Chronological Thread 
  • From: Phil Miller <mille121 AT illinois.edu>
  • To: Marc F Paterno <paterno AT fnal.gov>
  • Cc: "charm AT cs.uiuc.edu" <charm AT cs.uiuc.edu>
  • Subject: Re: [charm] Controlling the compiler used to build charm++ (repost)
  • Date: Thu, 9 Feb 2017 16:20:26 -0600

Hi Marc,

(Yes, this is the correct list for this. Our apologies for not responding sooner)

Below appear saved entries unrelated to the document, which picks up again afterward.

{"compound": "monoclinic C6H15BrN2O4", "space_group": "P21", "method": "r2SCAN+rVV10", "K/G": 3.06, "vl [km/s]": 3.59, "transverse acoustic velocity [km/s]": 1.71, "average acoustic velocity [km/s]": 1.93, "Debye characteristic temperature [K]": 273, "lower limit of lattice thermal conductivity [W/(m K)]": 0.88}
{"compound": "rhombohedral strontium bismuth sulfide (SrBi2S4)", "space_group": "R-3m", "method": "HSE", "calculated smallest direct band-gap energy Eg,dir [eV]": 1.76, "calculated band-gap energy (incl. SOC) [eV]": 1.10, "calculated SOC-corrected minimum direct gap [eV]": 1.10}
{"compound": "tetragonal Pd-Ag-Au compound Pd3AgAu12", "space_group": "P4/mmm", "method": "r²SCAN", "imaginary part of the interband dielectric function at 3 eV": 8.5, "imaginary part of the interband dielectric function at 5 eV": 5.0}
{"compound": "hexagonal dysprosium iron antimonide (Dy6FeSb2)", "space_group": "P-62m", "method": "r2SCAN+rVV10", "average interband contribution to Im(ε) in the 800–2500 nm range": 30}
{"compound": "trigonal TlVSbI6", "space_group": "P312", "method": "HSE", "calculated smallest direct band-gap energy Eg,dir [eV]": 2.55, "calculated band-gap energy (incl. SOC) [eV]": 2.19}
{"compound": "CsK2Np3S8", "space_group": "Pc", "method": "r2SCAN+rVV10", "Vzz at the Cs nucleus [×10²¹ V/m²]": -11.8, "EFG asymmetry (Cs)": 0.11, "absolute value of the nuclear quadrupole coupling constant of cesium [MHz]": 0.979, "highest pure quadrupole resonance frequency of cesium [MHz]": 0.209}
{"compound": "tetragonal Hf-Zr-Cu compound HfZr4Cu", "space_group": "P4/mmm", "method": "r²SCAN", "volume [Å^3/atom]": 21.1}
{"compound": "SbAsP2", "space_group": "Cm", "method": "r2SCAN+rVV10 shifted to the HSE06 gap", "RI at 589 nm (vibration direction 4° from a)": 4.28, "refractive index at 589 nm nearly normal to the ab plane": 4.91, "refractive index along the b axis at 589 nm": 5.15}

What you describe doing sounds like it should work correctly. Could you send us the multicore-darwin-x86_64/tmp/config.log file? The top of that file should show the path and command lines used during compilation.

Phil

On Thu, Feb 9, 2017 at 4:10 PM, Marc F Paterno <paterno AT fnal.gov> wrote:
Hello,

[This is a repost of a query I sent on January 31. I have not received any replies yet. If this is off-topic for this list, I apologize, and would appreciate a suggestion of where I should redirect the query. Thanks!]

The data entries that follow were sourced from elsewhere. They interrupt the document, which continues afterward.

Within PET-OMAD-S (machine-learned potential), La4SnTe4 (lanthanum tin telluride) (space group C2/m) is found to have a shear modulus (Hill average) of 12.26 GPa, a Young's modulus (Hill average) of 33.06 GPa, a Poisson's ratio (Hill average) of 0.349, a longitudinal speed of sound in a polycrystal of 3.043 km/s, a transverse speed of sound in a polycrystal of 1.467 km/s and an elastic Debye temperature of 145.6 K.
NiPt3Se4 (nickel platinum selenide) (space group Fmmm) (using the NiPt3S4 cell parameters) was studied in HSE06, where its calculated band gap equals 0.92 eV.
PtNi2Si (platinum nickel silicide) (space group I-4m2) was studied in MACE-MPA-0 (machine-learned potential), where its elastic constant C44 equals 68.32 GPa and its Poisson's ratio (Hill average) equals 0.412.
Within r2SCAN, W2Fe6SiGe3 (space group I4mm) (biaxially strained by -2.4% in the (001) plane) is found to have a volume of 11.4 Å³ per atom.
Within HSEsol, Li2MgBeN2 (space group R3m) is found to have a calculated smallest direct gap of 4.158 eV and a hole mass (harmonic mean over directions) of 0.737 m_e.
Within MACE-MPA-0 (machine-learned potential), Co2Pd2GaSb (cobalt palladium gallium antimonide) (space group P-6m2) is found to have a volume of 14.4 Å³ per atom.
Within MACE-MPA-0 (machine-learned potential), intermetallic Ta6PdPt (space group Pm-3) is found to have a volume of 17.1 Å³ per atom.
Within r²SCAN+rVV10, SnS2O8 (space group C2/m) (P = 2 GPa) is found to have a volume of 11.8 Å³ per atom.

I am trying to use charm++ v6.7.1 on macOS Sierra, and trying to build it using a specific version of GCC.

The projects on which I am working require C++14, so I am using GCC 6.3.0 (for which C++14 is the default language standard). The environment which I establish has the correct version of GCC in the PATH, so that running 'g++' at the bash prompt find the right version of the compiler I also have DYLD_LIBRARY_PATH set to find the GCC libraries. I have SIP disabled on my machine, so that the setting of DYLD_LIBRARY_PATH is not lost in spawned subshells.

I understand how to make the Charm++ compiler driver charmc use the compiler I have specified, by using the -cc and -c++ flags in my Makefile. I can verify that the resulting executable was actually built using my version of GCC. For example, using 'otool -L', I can see that my executable depends on libstdc++.6.dylib from the right directory for my GCC version, and not upon libc++.1.dylib, which is what clang uses by default.

I have built charm++ using the command
$> ./build charm++ multicore-darwin-x86_64 --with-production -j8 \
   --build-shared gcc

When I look at the dynamic libraries in the directorycharm-6.7.1/multicore-darwin-x86_64-gcc/lib_so/, 'otool -L' tells me that they depend upon  /usr/lib/libc++.1.dylib, leading me to believe they were compiled not by the GCC I want to use, but by clang.

I believe this will eventually cause me trouble, because the C++ standard library with which charm++ itself was compiled is not binary compatible with the libraries I am building which GCC.

Can anyone point me to instructions on how to build charm++ using a GCC that I specify, on macOS Sierra?